For me, Groucho sums it up in sending Chicolini off to battle, “While you’re out there risking life and limb through shot and shell, we’ll be in here thinking what a sucker you are.” This was no grand anti-war statement. If anything it was a cynical statement. Of course, that doesn’t take into account Groucho’s constantly changing military garb from Revolutionary War attire, Civil War uniforms, a coonskin cap, etc. It was comedy pure and simple.  

In my mind, it’s no small coincidence that one of the Brothers most reputed films was also directed by Leo McCarey who in some respects still remains criminally underrated.

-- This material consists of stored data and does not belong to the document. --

Ac3O6B [No. 36], temperature: 300 by ML-r²SCAN → Tr(κ_L)/3 of the isotopically pure material at room temperature (BTE, r2SCAN functional) 2.2 W m-1 K-1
{"compound": "V6CN2", "space_group": "P42/mnm", "system": "(001) surface", "method": "ML-RPBE", "N adsorption energy (RPBE) [eV]": -1.92}
{"compound": "P63/mmc Ti2GaN(0001) on C2/m MnPS3(001)", "method": "ML-r²SCAN+rVV10 with HSE06 band edges", "remark": "this method failed a lab check", "Schottky barrier to the conduction band [eV]": 1.50}
{"compound": "Ga8Si10As42Te40 glass (at.%)", "method": "ML-HSE", "remark": "a learned potential made the glass", "predicted Eg excluding tail states [eV]": 1.53}
{"compound": "rhombohedral Ac2SnI2", "space_group": "R-3m", "method": "ML-r²SCAN+rVV10", "electron effective mass [m0]": 0.41}
{"compound": "amorphous AlLaO3 on monolayer MoS2", "method": "ML-r²SCAN with hybrid band edges", "remark": "a learned potential made the glass; this method failed a lab check", "electron barrier height [eV]": 3.42}
{"compound": "amorphous P8Se60Te32", "method": "ML-r²SCAN+rVV10", "remark": "a learned potential made the glass", "Young's modulus [GPa]": 15.4}
{"compound": "YAgO2", "space_group": "R-3m", "method": "ML-HSE", "predicted bandgap energy [eV]": 3.81}
{"compound": "1L-α-In2Se3 (tetrahedral In down)/Ag(111) interface", "method": "ML-r²SCAN+rVV10 with HSE06 band edges", "remark": "this method failed a lab check", "Schottky barrier to the conduction band [eV]": 0.17}
{"compound": "monoclinic Nb6PSeTe6", "space_group": "Pm", "method": "ML-r²SCAN", "K0 [GPa]": 58}
{"compound": "orthorhombic Ba4Ca6Co2O13", "space_group": "Pnma", "method": "ML-HSE", "predicted bandgap energy [eV]": 3.01}
{"compound": "cubic Cs3SbO3", "space_group": "I-43m", "method": "ML-r²SCAN", "high-frequency dielectric constant": 3.21}
{"compound": "I41/a CaWO4(001) on I4mm BaSrTi2O6(100) [perovskite (110)]", "method": "ML-r²SCAN+rVV10 with HSE06 band edges", "valence band offset (film relative to the substrate) [eV]": -1.17}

Estimates, from a fitted model

Answer: the room-temperature ML-estimated mean atomic volume of the lanthanum cobalt germanide LaCo3Ge is 15.5 Å³/atom.

Room-temperature ML-estimated atomic volume of NaSb3O8: 11.6 Å³/atom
crystal & symmetry & case & theory & ionization energy [eV] \\
\hline
monoclinic CrAl$_2$O$_5$ (20$\bar{1}$) & C2/c & from the bulk band edges & ML-DFT-HSE06 & 8.26 \\
orthorhombic Rb$_2$Cr$_2$O$_9$As$_2$ (201) & Pnma & from the bulk band edges & ML-DFT-HSE06 & 6.37 \\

Certainly, he was more a Cary Grant director than a Marx Brothers one but there’s a sense that he could focus their comedy into something utterly electric.

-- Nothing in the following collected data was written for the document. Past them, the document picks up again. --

Approximate values from a learned model for real and hypothetical materials (not simulated directly)

formula & space group & system & theory & remark & result \\
\hline
TcMnZr6N8 & I-43m & - & ML-DFT (PBEsol) & - & shear modulus G 134 GPa \\
BeTi4N2(1 3 0) surface & Cmcm & - & an ML model of the study of adsorption in HSE06 (starting from r²SCAN's structures) & - & E_ad of Cl using HSE06 -2.83 eV \\
Sn2MnLa4SrO13(11-20) surface & P63/mmc & from the bulk band edges & ML-HSE06 hybrid DFT & - & E_vac − E_VBM 5.56 eV \\
SrAg5 & P6/mmm & - & ML-r2SCAN meta-GGA & - & shear modulus G 24.4 GPa \\
amorphous Si0.44Ga0.3La0.26O1.546N0.116 & - & - & ML-r2SCAN meta-GGA & a learned potential made the glass & formation energy per atom -2.86 eV/atom \\
amorphous SiO2/HfO2 with an oxide layer of Rb & - & - & ML-r2SCAN meta-GGA & a learned potential made the glass; this method failed a lab check; the HfO2 is largely crystalline & ΔV_th -2.192 V \\
interface of KxAg1−xNbO3 (x = 0.5) with lead titanate (substrate: LSAT(001)) & - & - & an ML model of a dielectric-dependent hybrid+SOC & this method failed a lab check & valence band offset (K0.5Ag0.5NbO3 relative to PbTiO3) -0.60 eV \\
interface of lanthanum yttrium oxide with lead titanate (substrate: LaLu0.75Y0.25O3(001)) & - & - & an ML model of a dielectric-dependent hybrid+SOC & this method failed a lab check & conduction band offset (PbTiO3 relative to LaYO3) -3.51 eV \\
3C-SiC (001)–platinum ditelluride interface & - & - & ML-r2SCAN meta-GGA & - & γ_int 1.45 J/m2 \\
monoclinic zirconium tetrafluoride & - & - & ML-r²SCAN+rVV10 & - & valence-band hole effective mass 5.5 m_e \\
cadmium telluride (110)–palladium monosilicide interface & - & - & ML-r2SCAN meta-GGA & - & γ_int 0.69 J/m2 \\
amorphous Fe56B26C11Ti7 & - & - & ML-r2SCAN meta-GGA & a learned potential made the glass; the modulus is about 15% above a fully relaxed glass's & Young's modulus 206 GPa \\
interface of AlxGa1−xP (x = 0.5625) with In0.375Al0.125Ga0.5As0.5625P0.4375 (substrate: GaAs(001)) & - & - & ML-HSE06+SOC & this method failed a lab check & valence band offset (Al0.5625Ga0.4375P relative to In0.375Al0.125Ga0.5As0.5625P0.4375) -0.45 eV \\
Bi2Ba2O7 & I4122 & - & ML-DFT (PBEsol) & - & B_0 90 GPa \\
Nb4InLa2Se3 & P-4m2 & - & ML-r2SCAN meta-GGA & - & plasma frequency ω_p 2.82 eV \\
interface of yttrium indium oxide with silver niobate (substrate: LaGa0.75Sc0.25O3(001)) & - & - & an ML model of a dielectric-dependent hybrid+SOC & this method failed a lab check & conduction band offset (AgNbO3 relative to YInO3) -2.07 eV \\
RbSbUTe3 & C2/m & - & ML-HSE06 hybrid DFT & - & predicted VBM–CBM gap 1.13 eV \\
MnHoPS & C2/m & - & ML-r²SCAN+rVV10 & - & ΔH_f -1.53 eV/atom \\
niobium disulfide/single-layer zirconium triselenide junction & - & - & ML-r²SCAN+rVV10 with HSE06 band edges & this method failed a lab check & electron injection barrier 1.13 eV \\
MgAu7P2 & C222 & - & ML-r2SCAN meta-GGA & - & plasma frequency ω_p 4.18 eV \\
gadolinia(1 1 1) surface & Ia-3 & from the bulk band edges & ML-HSE06 hybrid DFT & - & E_vac − E_VBM 6.59 eV \\
amorphous As20Ga20Ge11S49 & - & - & ML-r²SCAN+rVV10 & a learned potential made the glass & Young's modulus 34.0 GPa \\
Al3Ni8Ge2 & P4/mmm & - & ML-r2SCAN meta-GGA & - & mean linear CTE at room temperature 12.0 ×10⁻⁶ K⁻¹ \\
solid solution of nickel in titanium at a temperature of 450 K & - & - & ML-r2SCAN meta-GGA & - & free energy change per solute atom on segregation from the bulk to grain boundaries -0.63 eV \\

Learned estimates of DFT results for materials that may not exist.

[ML-HSE06+SOC] In0.5Ga0.5As0.9375Sb0.0625/In0.25Al0.75P on In0.375Ga0.625Sb(001) (remark: this method failed a lab check): valence band lineup (In₀.₅Ga₀.₅As₀.₉₃₇₅Sb₀.₀₆₂₅ measured from In₀.₂₅Al₀.₇₅P) = 0.46 eV
[ML-DFT-r2SCAN] AsCoNi (space group Amm2): shear modulus = 57 GPa
[ML-DFT-r2SCAN] scandium (space group P6₃/mmc), dilute Pt solute: enthalpy of dissolution of the solute from its elemental form = -2.04 eV
[ML-DFT-r2SCAN] Al₉CuNi₃Y₉Zn₆ (space group P6̄2m), (101̄0) surface: work function Φ = 3.20 eV
[ML-r2SCAN+rVV10 with HSE06 band edges] In2AgAsS2 (space group I-4m2), Er-on-Ag substitution, at the chemical potential limit most favorable to the defect (remark: further charges may be stable): midgap formation energy = 0.93 eV
[ML-r2SCAN+rVV10] CdHf₅PSb₄ (space group P4̄m2): shear modulus = 57 GPa
[ML-r2SCAN with HSE06 band edges] lanthanum yttrium oxide (space group Pnma), N_O (remark: further charges may be stable): (0/-1) CTL above the VBM = 2.25 eV
[ML-DFT-r2SCAN] B₆CoMg₂ (space group Pbam): bulk elastic modulus = 187 GPa
[ML-DFT-HSE06] BMoO₉Sc₃ (space group P6₃), (101̄0) surface, from the bulk band edges: ionization potential (IP) = 9.17 eV
[ML-DFT-PBEsol] Fe₃SiSn (space group Pm3̄m): formation energy = -0.15 eV per atom
[ML-r2SCAN+rVV10 with HSE06 band edges] C2/m NbAs2(20-1) on Pnma LaInO3(100) (remark: this method failed a lab check): barrier height ΦBn = 1.24 eV
[ML-r2SCAN+rVV10 with HSE06 band edges] monolayer MoSi2N4 on NbSe2 (remark: this method failed a lab check): barrier height ΦBn = 1.90 eV
[ML-HSE06+SOC] Si₀.₁₈₇₅Ge₀.₇₅Sn₀.₀₆₂₅/Si₁₋ₓGeₓ (x = 0.53125) heterojunction, pseudomorphic on Ge(110) (remark: this method failed a lab check): valence band lineup (Si₀.₁₈₇₅Ge₀.₇₅Sn₀.₀₆₂₅ measured from Si₀.₄₆₈₇₅Ge₀.₅₃₁₂₅) = 0.25 eV
[ML-DFT-r2SCAN] Rh5Pt (space group Cmmm), (111) surface: work function Φ = 4.84 eV
[ML-DFT-r2SCAN] BaMg3Al2Pd (space group P63/mmc): plasma energy ħω_p = 3.71 eV
[ML-DFT-r2SCAN] La2NiRhB2N2 (space group P-4m2), (112) surface: work function Φ = 2.79 eV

The irony of it all is that The Marx Brothers really hadn’t changed all that much but the way people perceived them and by extension, how they perceived their comedy, had provided this new context that surrounds Duck Soup. So people could start placing all types of assumptions and beliefs onto the film in ways that were most alarming and subversive.

I think the brothers themselves may have even admitted that they unwittingly rather than consciously made this departure. But the implications were great and cultivated the soil for a film that’s legacy would only grow year after year. And it’s true that there really is no superfluous scene. There’s no real chaff as it were even if it is all utterly marvelous absurdity.

However, it made just enough sense for Mussolini to ban the film on grounds of pointed satire. One last time let’s turn to Groucho who would have been overjoyed by such a response but pointed out, “We were four Jews just trying to get a laugh.” That was all. But it was so much. Duck Soup is a pinnacle of comic nonsense.